Need to make the code run on the GPU? Just call a .cuda()
or .to(device=cuda)
is it almost as magical as the recent achievements of deep learning themselves.
The bad
The trade-off, of course, is having to write Python (or Swift, if TensorFlow for Swift takes off) and losing the ability to control-click a function to see what it does since eventually you hit the Python/C++ interface, the famous Two language problem (or three if you count CUDA).
Crossing this barrier is a challenge since the C++ part is normally distributed as a binary, but even if one downloaded the source code, it is hard for both me and my IDE to jump between languages. It requires shifting the mental model from one language to the other.

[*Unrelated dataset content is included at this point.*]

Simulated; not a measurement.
{"formula": "DyBi2O4I", "space_group": "P4/mmm", "property": "point defect", "of": {"defect": "O vacancy"}, "method": {"name": "DD-RSH-CAM supercell at one k-point, with the atoms held where r²SCAN left them after a search in PBEsol, and corrected for its size", "program": "VASP 6.6.1, with our DFT code for the band gap and the permittivities, and pydefect 0.10.1 for the correction", "known_error": "Seven anion vacancies' levels were 0.2 eV from measured ones on average."}, "notes": ["Charges from +2 to 0 were calculated, in a supercell of 64 atoms whose images lie 11.1 Å apart. There, at one mean-value k-point, away from Γ, VASP relaxed six defect structures with PBEsol, and then, with r²SCAN, the best at each charge that the defect held. A relaxation stops, often at its first step in the second functional, once it is predicted to gain under 4 meV more in the first or 8 meV in the second, and that gain is counted. One that runs out of steps may have up to 50 meV left. The size correction (after Kumagai and Oba) uses a static permittivity of 18 to 29 by axis.", "VASP then ran DD-RSH-CAM on four of the defect's structures and on the perfect cell, with the atoms held. Those are the states that were stable in r²SCAN or might become so, and the hybrid hasn't tested any other charge. The valence-band top is the perfect cell's highest level, moved by r²SCAN's step from its k-point to the true top, and the gap of 2.6 eV is DD-RSH-CAM's by our DFT code. These values leave out spin–orbit coupling, which narrows the ground state's gap by 0.36 eV. The 4f electrons of Dy are held in the core, so any band edge, level or trapping that they would bring is left out. DD-RSH-CAM's share of exact exchange falls from 100% at short range to 17% at long range, which is the inverse of the crystal's electronic permittivity, and is half way between at 0.4 Å.", "In our tests on nine oxides of Zn, Cd or main-group metals, DD-RSH-CAM's gap was always wider than the measured one, by 0.7 eV on average. So this gap may be too wide, and levels may lie nearer one edge or both than is given.", "The remaining notes are on the crystal's structure and ground state.", "Dy is calculated as trivalent, with its 4f electrons held in the core, so their moment and levels are left out. Its PAW file is pslibrary's, regenerated with an added f projector that was set by agreement with VASP.", "The gap in r²SCAN is typically 20 to 30% too narrow, by our tests.", "With spin–orbit coupling a gap in r²SCAN is usually too narrow, so it needn't be nearer the real one than the gap without.", "The ground state's values with spin–orbit coupling are our DFT code's without it, plus the changes that VASP finds in r²SCAN, since our DFT code can't add it with our PAW files that hold 4f electrons in the core."], "caution": "Some of these results are doubtful; see the notes after them.", "structure": {"cell": {"a": 3.907, "c": 9.677}, "sites": [["Dy", "1a", 0, 0, 0], ["Bi", "2h", 0.5, 0.5, 0.2543], ["O", "4i", 0, 0.5, 0.1414], ["I", "1b", 0, 0, 0.5]], "relaxed_in": "r²SCAN", "starting_structure": "a measured one from the Crystallography Open Database"}, "values": {"host_band_gap_eV": 2.6, "stable_charges": [2, 0], "further_charges_may_be_stable": true, "transition_levels": [{"charges": "+2/0", "above_valence_band_eV": 2.11, "below_conduction_band_eV": 0.49}]}, "ground_state": {"method": "r²SCAN", "program": "our DFT code", "energy_above_hull_meV_per_atom": 0, "magnetic_order_without_4f_moments": "none"}, "notes_on_the_results": {"notes": ["As the Fermi level rises through the gap, the defect's charge goes from +2 to 0. (+2/0) lies 2.11 eV above the valence-band top and 0.49 eV below the conduction-band bottom. It takes more than one electron at once, but there the charge +1 lies 0.06 eV higher, so near that a negative U isn't shown. No negative state was found to be stable in the gap.", "Counting from the valence-band top, the study from r²SCAN's energies, in HSE06's gap of 2.2 eV, has (+2/+1) at 1.70 eV; (+1/0) unsettled at 2.03 eV. That puts (+2/+1) 0.47 eV below HSE06's conduction-band bottom. That study's energy at a charge of +1 isn't plain r²SCAN's, whose self-interaction tends to spread a carrier. The trapped electron's energy is taken from its orbital, as calculated in the same structure without that carrier. Not all of that study's levels are settled.", "At a charge of +2, its 2 nearest Bi (at first 2.24 Å away) move about 0.3 Å outwards, and its 2 nearest Dy (at first 2.39 Å away) move about 0.2 Å outwards. At a charge of 0, its 2 nearest Bi (at first 2.24 Å away) move about 0.15 Å inwards, and its 2 nearest Dy (at first 2.39 Å away) move about 0.15 Å outwards.", "With self-interaction taken out, the study in r²SCAN traps an electron 0.47 eV from the conduction-band bottom, at a charge of +1. Methods can differ by half an eV or more on such a carrier, even on one structure.", "No run was made at a negative charge, since the search stops where PBEsol shows no level of the defect's own for more electrons, so such a state isn't ruled out.", "The remaining notes are on the crystal's structure and ground state.", "The ground state's band edges weren't searched for again with spin–orbit coupling, so its gap with that may be too wide."]}, "run_times": {"this_property": ["Our DFT code, r²SCAN DFPT permittivity and Born charges with their ground state (8 atoms, 100 k-points, 400-point k-mesh for the field's response in a reduced basis, 864-point k-mesh for the sum of the electric susceptibility): 2.3 min on 4 vCPUs (AMD EPYC).", "Our DFT code, RPA@r²SCAN dielectric matrix at one q-point with its ground state (8 atoms, 4 k-points, 1,326 empty bands, 150 eV screening cutoff): 19 s on 16 vCPUs (AMD EPYC).", "Our DFT code, DD-RSH-CAM single point (8 atoms, 64 k-points): 25 s on 16 vCPUs (AMD EPYC).", "Our DFT code, DD-RSH-CAM's screened stand-in single point with band energies (8 atoms, 64 k-points, bands at 1 k-point): 40 s on 16 vCPUs (AMD EPYC).", "Our DFT code, r²SCAN single point, 2 runs (8 atoms): 6 s (64 k-points) and 8 s (256 k-points) on 4 vCPUs (AMD EPYC).", "Our DFT code, HSE06 single point with band energies (8 atoms, 64 k-points, bands at 1 k-point): 21 s on 16 vCPUs (AMD EPYC).", "Our DFT code, r²SCAN single point with band energies (8 atoms, 128 k-points, bands at 4 k-points): 7 s on 4 vCPUs (AMD EPYC).", "Our DFT code, r²SCAN DFPT Γ-point phonons, permittivity and Born charges with their ground state (8 atoms, 100 k-points, 400-point k-mesh for the field's response in a reduced basis, 864-point k-mesh for the sum of the electric susceptibility): 1.9 min on 16 vCPUs (AMD EPYC).", "pydefect, finite-size charge corrections, 12 runs: 2 to 4 s each on 4 vCPUs, summing to 30 s.", "Its runs, timed or not, include those on the perfect crystal, and the semilocal search for the defect's structures."]}}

I have also grown very accustomed to the my IDE and compiler working together providing both great autocomplete and catching most of my mistakes before or during compilation.
I can see why most data science people are in Python and why it makes sense to build the deep learning ecosystem around them, but it is frustrating coming from Rust.
The future
These problems are known and used as motivation for creating Swift for Tensorflow during the last two classes of Fast.ai course. There, Swift is pitched as a language as fast as C (that sounds familiar…) with automatic differentiation baked in the language, and most importantly, “infinitely hackable” which boils down to being able to leverage accelerators directly through Swift, using MLIR’s infrastructure and some meta-programing (think CUDA-like DSL in Swift, but not NVIDIA specific).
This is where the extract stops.